The credit crunch, brought on by the Democrats in Congress insisting upon home ownership for credit-unworthy people, will initially be blamed on Bush, but the perspective of time will show that the problems at Fannie Mae and Freddie Mac started with the deregulation of the Clinton era. Instead Bush's very
un-ideological but vast rescue package of $700 billion (£480 billion) might well be seen as lessening the impact of the squeeze, and putting America in position to be the first country out of recession, helped along by his huge tax-cut packages since 2000.

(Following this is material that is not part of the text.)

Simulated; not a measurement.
{"formula": "MnSO4·5H2O", "space_group": "P-1", "property": "electric field gradients and quadrupole couplings", "method": {"name": "r²SCAN+U+rVV10 (U = 1.7 eV on Mn)", "program": "dft", "known_error": "In our tests on 74 crystals, none a known magnet or with a U, 83 quadrupole couplings lay typically 10% from the measured ones, but small ones can be far off, and in four salts with nearly degenerate d orbitals Fe's Mössbauer splittings were mostly 1.6 to 3 times too large."}, "notes": ["The gradients are for atoms at rest. Vzz is the tensor's principal value of largest size. A coupling is the size of eQVzz/h, for the isotope's tabulated quadrupole moment Q (Stone, IAEA, INDC(NDS)-0833, 2021). A site's number counts its element's sites in the structure's order.", "The gradients are those of the magnetic state, whose order, uneven filling of the orbitals or slight distortion can give a site a gradient or an asymmetry that the structure's symmetry forbids. Where it makes a site's atoms differ, the largest is given. An NQR line leaves out the hyperfine field of that order, which would split it.", "Our tests had no ²H. Where water or a CH₃, NH₃ or NH₄ group turns, a measured coupling is an average, and can be far smaller.", "The remaining notes are on the crystal's structure and ground state.", "In our tests on oxides of divalent Mn or Ni, the gap in r²SCAN with a U was mostly too narrow, by up to 1.8 eV.", "r²SCAN+U+rVV10 can choose the wrong magnetic order, or give one to a crystal that really has none."], "caution": "Some of these results are doubtful; see the notes after them.", "values": {"sites": {"Mn1": {"Vzz_1e21_V_per_m2": 3.02, "asymmetry": 0.71, "Vzz_axis": "at 83° to its shortest bond (to O)", "isotope": "55Mn", "quadrupole_coupling_size_MHz": 24.1, "highest_NQR_line_MHz": 6.68}, "Mn2": {"Vzz_1e21_V_per_m2": 4.08, "asymmetry": 0.54, "Vzz_axis": "at 88° to its shortest bond (to O)", "isotope": "55Mn", "quadrupole_coupling_size_MHz": 32.5, "highest_NQR_line_MHz": 9.28}, "H1": {"Vzz_1e21_V_per_m2": 3.33, "asymmetry": 0.15, "isotope": "2H", "quadrupole_coupling_size_MHz": 0.23, "highest_NQR_line_MHz": 0.182}, "H2": {"Vzz_1e21_V_per_m2": 4.03, "asymmetry": 0.1, "isotope": "2H", "quadrupole_coupling_size_MHz": 0.278, "highest_NQR_line_MHz": 0.216}, "H3": {"Vzz_1e21_V_per_m2": 3.5, "asymmetry": 0.15, "isotope": "2H", "quadrupole_coupling_size_MHz": 0.242, "highest_NQR_line_MHz": 0.191}, "H4": {"Vzz_1e21_V_per_m2": 3.34, "asymmetry": 0.14, "isotope": "2H", "quadrupole_coupling_size_MHz": 0.231, "highest_NQR_line_MHz": 0.181}, "H5": {"Vzz_1e21_V_per_m2": 3.82, "asymmetry": 0.1, "isotope": "2H", "quadrupole_coupling_size_MHz": 0.264, "highest_NQR_line_MHz": 0.205}, "H6": {"Vzz_1e21_V_per_m2": 3.67, "asymmetry": 0.12, "isotope": "2H", "quadrupole_coupling_size_MHz": 0.254, "highest_NQR_line_MHz": 0.198}, "H7": {"Vzz_1e21_V_per_m2": 3.67, "asymmetry": 0.12, "isotope": "2H", "quadrupole_coupling_size_MHz": 0.254, "highest_NQR_line_MHz": 0.198}, "H8": {"Vzz_1e21_V_per_m2": 3.18, "asymmetry": 0.13, "isotope": "2H", "quadrupole_coupling_size_MHz": 0.22, "highest_NQR_line_MHz": 0.172}, "H9": {"Vzz_1e21_V_per_m2": 3.49, "asymmetry": 0.14, "isotope": "2H", "quadrupole_coupling_size_MHz": 0.241, "highest_NQR_line_MHz": 0.189}, "H10": {"Vzz_1e21_V_per_m2": 3.42, "asymmetry": 0.14, "isotope": "2H", "quadrupole_coupling_size_MHz": 0.236, "highest_NQR_line_MHz": 0.185}, "S": {"Vzz_1e21_V_per_m2": 0.67, "asymmetry": 0.91, "isotope": "33S", "quadrupole_coupling_size_MHz": 1.12, "highest_NQR_line_MHz": 0.633}, "O1": {"Vzz_1e21_V_per_m2": -14.3, "asymmetry": 0.65, "isotope": "17O", "quadrupole_coupling_size_MHz": 8.88, "highest_NQR_line_MHz": 2.49}, "O2": {"Vzz_1e21_V_per_m2": -13.5, "asymmetry": 0.74, "isotope": "17O", "quadrupole_coupling_size_MHz": 8.36, "highest_NQR_line_MHz": 2.31}, "O3": {"Vzz_1e21_V_per_m2": 13.7, "asymmetry": 0.13, "isotope": "17O", "quadrupole_coupling_size_MHz": 8.5, "highest_NQR_line_MHz": 2.54}, "O4": {"Vzz_1e21_V_per_m2": -13.7, "asymmetry": 0.75, "isotope": "17O", "quadrupole_coupling_size_MHz": 8.5, "highest_NQR_line_MHz": 2.34}, "O5": {"Vzz_1e21_V_per_m2": 13.8, "asymmetry": 0.1, "isotope": "17O", "quadrupole_coupling_size_MHz": 8.54, "highest_NQR_line_MHz": 2.56}, "O6": {"Vzz_1e21_V_per_m2": -14.5, "asymmetry": 0.68, "isotope": "17O", "quadrupole_coupling_size_MHz": 8.95, "highest_NQR_line_MHz": 2.5}, "O7": {"Vzz_1e21_V_per_m2": -13.6, "asymmetry": 0.81, "isotope": "17O", "quadrupole_coupling_size_MHz": 8.39, "highest_NQR_line_MHz": 2.29}, "O8": {"Vzz_1e21_V_per_m2": 13.5, "asymmetry": 0.14, "isotope": "17O", "quadrupole_coupling_size_MHz": 8.34, "highest_NQR_line_MHz": 2.49}, "O9": {"Vzz_1e21_V_per_m2": 13.5, "asymmetry": 0.09, "isotope": "17O", "quadrupole_coupling_size_MHz": 8.35, "highest_NQR_line_MHz": 2.5}}}, "structure": {"cell": {"a": 6.11, "b": 6.227, "c": 10.504, "alpha": 75.79, "beta": 82.08, "gamma": 70.4}, "sites": [["Mn", "1a", 0, 0, 0], ["Mn", "1g", 0, 0.5, 0.5], ["H", "2i", 0.0956, 0.33, 0.1046], ["H", "2i", 0.1365, 0.1398, 0.7097], ["H", "2i", 0.1774, 0.6201, 0.8754], ["H", "2i", 0.2236, 0.8036, 0.5139], ["H", "2i", 0.2551, 0.9317, 0.2964], ["H", "2i", 0.2672, 0.6126, 0.6466], ["H", "2i", 0.28, 0.12, 0.3625], ["H", "2i", 0.3693, 0.1408, 0.628], ["H", "2i", 0.3769, 0.1649, 0.8685], ["H", "2i", 0.4543, 0.8879, 0.8882], ["S", "2i", 0.3482, 0.531, 0.2122], ["O", "2i", 0.0313, 0.7295, 0.902], ["O", "2i", 0.156, 0.6969, 0.5791], ["O", "2i", 0.1758, 0.7679, 0.1776], ["O", "2i", 0.2011, 0.1771, 0.6206], ["O", "2i", 0.291, 0.4207, 0.3492], ["O", "2i", 0.324, 0.0278, 0.8981], ["O", "2i", 0.3308, 0.9526, 0.366], ["O", "2i", 0.3443, 0.3864, 0.1211], ["O", "2i", 0.4169, 0.4434, 0.7952]], "relaxed_in": "r²SCAN+U+rVV10 (U = 1.7 eV on Mn)", "starting_structure": "a measured one from the Crystallography Open Database"}, "ground_state": {"method": "r²SCAN+U+rVV10", "program": "dft", "energy_above_hull_meV_per_atom": 0, "magnetic_order": "ferromagnetic", "kind_of_order_is_decided_in_this_method": false}, "notes_on_the_results": {"notes": ["By Löwdin's projections, Mn1's d orbitals hold 5.19 electrons, and dxy + dx²−y² − (dxz + dyz)/2 − dz² is +0.01, with z along the axis of Vzz; Mn2's d orbitals hold 5.19 electrons, and dxy + dx²−y² − (dxz + dyz)/2 − dz² is +0.02, with z along the axis of Vzz. These counts move charge from anions to cations, so they compare only between sites with like neighbours, and to about 0.03 electron. A positive imbalance makes Vzz more positive, but uneven p orbitals, which aren't counted, often outweigh it.", "Where the asymmetry is near 1, Vzz's sign and axis say little.", "The remaining notes are on the crystal's structure and ground state.", "The magnetic order is undecided, since the lowest states are too close to rank with confidence.", "The gap depends on the order: in r²SCAN+U+rVV10 and on the same k-points, another state, with opposed spins and no net moment, has a gap that is 0.18 eV wider."]}, "run_times": {"this_property": ["r²SCAN+U+rVV10 single point with electric field gradients (42 atoms, 108 k-points, spin-polarised): 52 s on 16 vCPUs (AMD EPYC).", "r²SCAN+U+rVV10 single point (42 atoms, 108 k-points, spin-polarised): 65 s on 16 vCPUs (AMD EPYC).", "Together these used 31 vCPU-minutes."]}}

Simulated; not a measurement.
{"formula": "Nb6TeSe2", "space_group": "C2/m", "property": "electric field gradients and quadrupole couplings", "method": {"name": "r²SCAN+rVV10", "program": "dft", "known_error": "In our tests on 74 crystals, 83 quadrupole couplings of various elements lay typically 10% from the measured ones, and within 25% four times in five, though small ones can be far off."}, "notes": ["The gradients are for atoms at rest. Vzz is the tensor's principal value of largest size. A coupling is the size of eQVzz/h, for the isotope's tabulated quadrupole moment Q (Stone, IAEA, INDC(NDS)-0833, 2021). A site's number counts its element's sites in the structure's order.", "Spin–orbit coupling is left out, which can move the gradients at and beside Te. In our tests it moved some heavy elements' by next to nothing, and Bi's in Bi₂Se₃ by over half."], "caution": "Some of these results are doubtful; see the notes after them.", "structure": {"cell": {"a": 14.502, "b": 4.826, "c": 10.359, "beta": 90.82}, "sites": [["Nb", "4i", 0.0823, 0, 0.2704], ["Nb", "4i", 0.0837, 0, 0.5761], ["Nb", "4i", 0.2489, 0, 0.4282], ["Nb", "4i", 0.2535, 0, 0.731], ["Nb", "4i", 0.4146, 0, 0.2678], ["Nb", "4i", 0.4173, 0, 0.5702], ["Te", "4i", 0.0876, 0, 0.8747], ["Se", "4i", 0.2467, 0, 0.1578], ["Se", "4i", 0.4195, 0, 0.8403]], "relaxed_in": "r²SCAN+rVV10", "starting_structure": "a guess, made by putting other elements into another crystal's structure, and relaxing or resizing it with learned potentials"}, "values": {"sites": {"Nb1": {"Vzz_1e21_V_per_m2": 1.41, "asymmetry": 0.48, "Vzz_axis": "at 65° to its shortest bond (to Se)", "isotope": "93Nb", "quadrupole_coupling_size_MHz": 10.9, "highest_NQR_line_MHz": 1.78}, "Nb2": {"Vzz_1e21_V_per_m2": 6.76, "asymmetry": 0.01, "Vzz_axis": "along c (along its bonds to Nb and Te)", "isotope": "93Nb", "quadrupole_coupling_size_MHz": 52.3, "highest_NQR_line_MHz": 8.72}, "Nb3": {"Vzz_1e21_V_per_m2": 5.03, "asymmetry": 0.06, "Vzz_axis": "along c (along its bonds to Nb and Se)", "isotope": "93Nb", "quadrupole_coupling_size_MHz": 38.9, "highest_NQR_line_MHz": 6.48}, "Nb4": {"Vzz_1e21_V_per_m2": -1.02, "asymmetry": 0.96, "Vzz_axis": "at 17° to its shortest bond (to Se)", "isotope": "93Nb", "quadrupole_coupling_size_MHz": 7.93, "highest_NQR_line_MHz": 1.22}, "Nb5": {"Vzz_1e21_V_per_m2": -1.15, "asymmetry": 0.22, "Vzz_axis": "along b", "isotope": "93Nb", "quadrupole_coupling_size_MHz": 8.87, "highest_NQR_line_MHz": 1.47}, "Nb6": {"Vzz_1e21_V_per_m2": 5.09, "asymmetry": 0.09, "Vzz_axis": "along c (along its bonds to Nb and Se)", "isotope": "93Nb", "quadrupole_coupling_size_MHz": 39.4, "highest_NQR_line_MHz": 6.56}, "Te": {"Vzz_1e21_V_per_m2": 11.1, "asymmetry": 0.35}, "Se1": {"Vzz_1e21_V_per_m2": 1.24, "asymmetry": 0.08}, "Se2": {"Vzz_1e21_V_per_m2": -1.11, "asymmetry": 0.85}}}, "ground_state": {"method": "r²SCAN+rVV10", "program": "dft", "energy_above_hull_meV_per_atom": 8, "magnetic_order": "none"}, "notes_on_the_results": {"notes": ["At Nb1, a coarser mesh of k-points changes the gradient by 8%.", "At Nb4, a coarser mesh of k-points changes the gradient by 11%.", "At Nb5, a coarser mesh of k-points changes the gradient by 9%.", "By Löwdin's projections, Nb2's d orbitals hold 4.27 electrons, and dxy + dx²−y² − (dxz + dyz)/2 − dz² is +0.01, with z along the axis of Vzz; Nb3's d orbitals hold 4.27 electrons, and dxy + dx²−y² − (dxz + dyz)/2 − dz² is +0.01, with z along the axis of Vzz; Nb6's d orbitals hold 4.27 electrons, and dxy + dx²−y² − (dxz + dyz)/2 − dz² is +0.01, with z along the axis of Vzz. These counts move charge from anions to cations, so they compare only between sites with like neighbours, and to about 0.03 electron. A positive imbalance makes Vzz more positive, but uneven p orbitals, which aren't counted, often outweigh it.", "At Te, Se1 and Se2, a coarser mesh of k-points may change the gradient by up to a quarter, or by 0.04 × 10²¹ V/m² where it is small.", "Where the asymmetry is near 1, Vzz's sign and axis say little."]}, "run_times": {"this_property": ["r²SCAN+rVV10 single point with electric field gradients, 2 runs (18 atoms): 14 s (240 k-points) and 28 s (588 k-points) on 16 vCPUs (AMD EPYC).", "r²SCAN+rVV10 single point (18 atoms, 240 k-points): 31 s on 16 vCPUs (Intel Xeon).", "Together these used 19 vCPU-minutes."]}}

More importantly, GWB showed exceptional moral courage when he backed Gen. Petraeus's daring plan to increase US troops in Iraq, the so-called Surge. Despite grandstanding by the likes of the cowardly Hillary Clinton and thedespicable NYT which allowed a cabal of treasonous whack-jobs [MoveOn.org] a discount in printing a manifesto the day the esteemed General testified in front of Congress, the Surge worked and girly-men like Harry Reid have had to eat their treasonous words about the war being "lost." If they had any sense of honor, they would feel shame, but they are shameless and without conscience.
Sneered at for being "simplistic" in his reaction to 9/11, Bush's visceral responses to the attacks of a fascistic, totalitarian death cult will be seen as having been substantially the right ones.
Mistakes are made in every war, but when virtually the entire military, diplomatic and political establishment in the West opposed it, Bush insisted on the surge in Iraq that has been seen to have brought the war around, and set Iraq on the right path. Today its GDP is 30 per cent higher than under Saddam, and it is free of a brutal dictator and his rapist sons.
The number of American troops killed during the eight years of the War against Terror has been fewer than those slain capturing two islands in the Second World War, and in Britain we have lost fewer soldiers than on a normal weekend on the Western Front. As for civilians, there have been fewer Iraqis killed since the invasion than in 20 conflicts since the Second World War.
Iraq has been a victory for the US-led coalition, a fact that the Bush-haters will have to deal with when perspective finally – perhaps years from now – lends objectivity to this fine man's record.

Roberts and The Telegraph demonstrate, as does Bernard-Henry Levi, that not all Europeans have succumbed to the collective hysteria engendered by the continent's loss of real power on the geopolitical stage.